Richard Cuthbert – Winterlude

Richard Cuthbert makes some beautiful music. He really does. Music wise, I am a folky flower child at heart. While I don’t do tie-dye or middle part my hair I’m partial to soft, crooning vocals and sweetly, strummed acoustic guitar.

It will always make me weak at the knees, but to be honest, folk can get a little stale in big doses which is why it’s awesome he didn’t make a 90 minute worth of it. Thank you for having mercy on my soul which only yearns for folk lullabies and EPIC synths.richard cuthbert

Richard Cuthbert plays guitar and sings songs. Here are some words about him and his latest EP Winterlude.

Perhaps the reason I’m not blindly singing praises about Cuthbert however is probably the fact that (a) I have been listening to too much really sick new music and cannot process so much goodness at the present time, and/or (b) I have had my dodgy earphones basically attached into my ears for 80% of the time for the past month and now have an ear blister (yes, there is such a thing).* I haven’t really given this dude a fair chance in listening to all his tracks properly yet.

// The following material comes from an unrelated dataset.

According to DFT (PBEsol), Hg5S3SeTe (space group #160) ((0001) plane strained biaxially by -4.5%, remaining dimensions unchanged) has an average nearest-neighbor distance of 2.514 Å, a distance from mercury to the closest atom in its first coordination shell of 2.456 Å and a largest Hg–ligand distance in the first coordination shell of 2.728 Å. According to PW91, cubic CsO4Cl (space group #216) (+1.6% equibiaxial strain in (001)) has a ΔE vs. the undeformed cell of 0.856 meV per atom and an average in-plane stress (tensile positive) of 0.391 GPa. At the r2SCAN meta-GGA level, thallium hexafluorosilicate (space group #225) shows a harmonic mean of the directional hole effective masses of 1.193 m_e. According to DFT (PBEsol), Pt3Zn3Ga2 (space group #25) has a ρ of 13.18 g/cc, an average nearest-neighbor distance of 2.635 Å, an a-axis lattice constant of 4.130 Å, a b-axis length of 5.609 Å, a length of lattice vector c of 5.007 Å and an average Zn-site bond length (12 nearest neighbors) of 2.744 Å. At the r2SCAN meta-GGA level, CoTlFeO4 (space group #62) shows a maximum site-projected spin moment of 4.080 μB. At the DFT (PBEsol) level, AuCuSn8 (space group C222) shows a N(E) within ~0.2 eV of EF of 0.446 states/eV per atom. At the PET-OMat-S (machine-learned potential) level, Pd5CuSn6 (space group P-3m1) shows a min. optical phonon freq. at Γ (imag. as negative) of 43.99 cm^-1. At the r2SCAN meta-GGA level, Al3Te4 (space group Fd-3m) shows an enthalpy of formation of -0.39 eV/atom. According to PET-OMAD-S (machine-learned potential), TiPtPd2Ge2 (space group #10) has a volume of 15.0 Å^3/atom. According to DFT (PBE), BaSr3Pb4 (space group #8) (-1% equibiaxial strain in (001)) has a largest Pb–ligand distance in the first coordination shell of 3.873 Å and an ε⊥ (normal to the (001) plane) of 0.561 %. According to Stillinger-Weber (force field), CdHgTe2 (space group #156) ([11-20] axis strained uniaxially by -2%) has a ΔE vs. the undeformed cell of 2.039 meV per atom and a uniaxial normal stress (compression negative) of -0.983 GPa. At the DFT (PBEsol) level, CeZr (space group R-3m) (+1.5% biaxial strain in the (0001) plane) shows an ε⊥ (normal to the (0001) plane) of -1.099 %. According to rev-vdW-DF2, HfPtPd2Ge2 (space group P2/m) has a theoretical bandgap of 0.00 eV. At the PBE0@PBE level, Ca2H3PO6 (space group P-62m) (+2.4% uniaxial strain along [0001]) shows a theoretical bandgap of 4.24 eV. According to rev-vdW-DF2, SiSH2 (space group #123) has an enthalpy of formation of 0.15 eV/atom. According to DFT (PBE), AlB2-type holmium diboride (remark: doubtful) has a N(E) within ~0.2 eV of EF of 0.708 states/eV per atom and a spin polarization near the Fermi level of -48.53 %.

That said, I like this guy. His latest EP Winterlude is pretty sweet. Not just because of the punny EP title – although, come on it’s pretty darn awesome. The mood of the record is very mellow and tranquil, almost excessively tranquil in order to lull you into a false sense of security so that Cuthbert can sneak songs like Kill You which have super creepy lyrics appropriate for a psycho-thriller film but sounds so peaceful you would never even know it. The first track on the aforementioned EP Nothing to Hide was one I feel sort if grew on me after hearing it a couple times. A quiet and understated acoustic creation, the song is warm and reassuring like a mug of hot tea on a cold morning.

A mark of uniqueness I find in Richard Cuthbert is his penchant for beautiful and descriptive lyrics. So often I find musicians overlook the power of good lyrics in a song, these days it’s more the composition of a song that is depended upon to deliver the message or mood of a track. It’s old-fashioned perhaps, but something I appreciate and find a nice change. Also, this guy is happy to dance in a suit – check out the music vid for It Stops – which gives him brownie points in my book.

Of course, there needed to be at least one artist-indulgent track – aka A Thousand Happy Thoughts which runs for 8+ minutes. I actually can’t explain this one. It may be a weird confessional monologue thing? It might actually be a joke, I mean he is a pretty funny dude who isn’t against writing about himself in the third-person. Richard Cuthbert, I think you’re cool. There, that is my verdict.

Well, it is Friday at the time of me writing this, and to rebel against the astute expectations and observations of contemporary anthropologist Ms. R. Black, I will spend the rest of my night on my iPad and reading in bed as opposed to ‘getting down’, ‘partyin’ or ‘having a ball‘ – and will definitely be catching up on some of this badass Cuthbert action.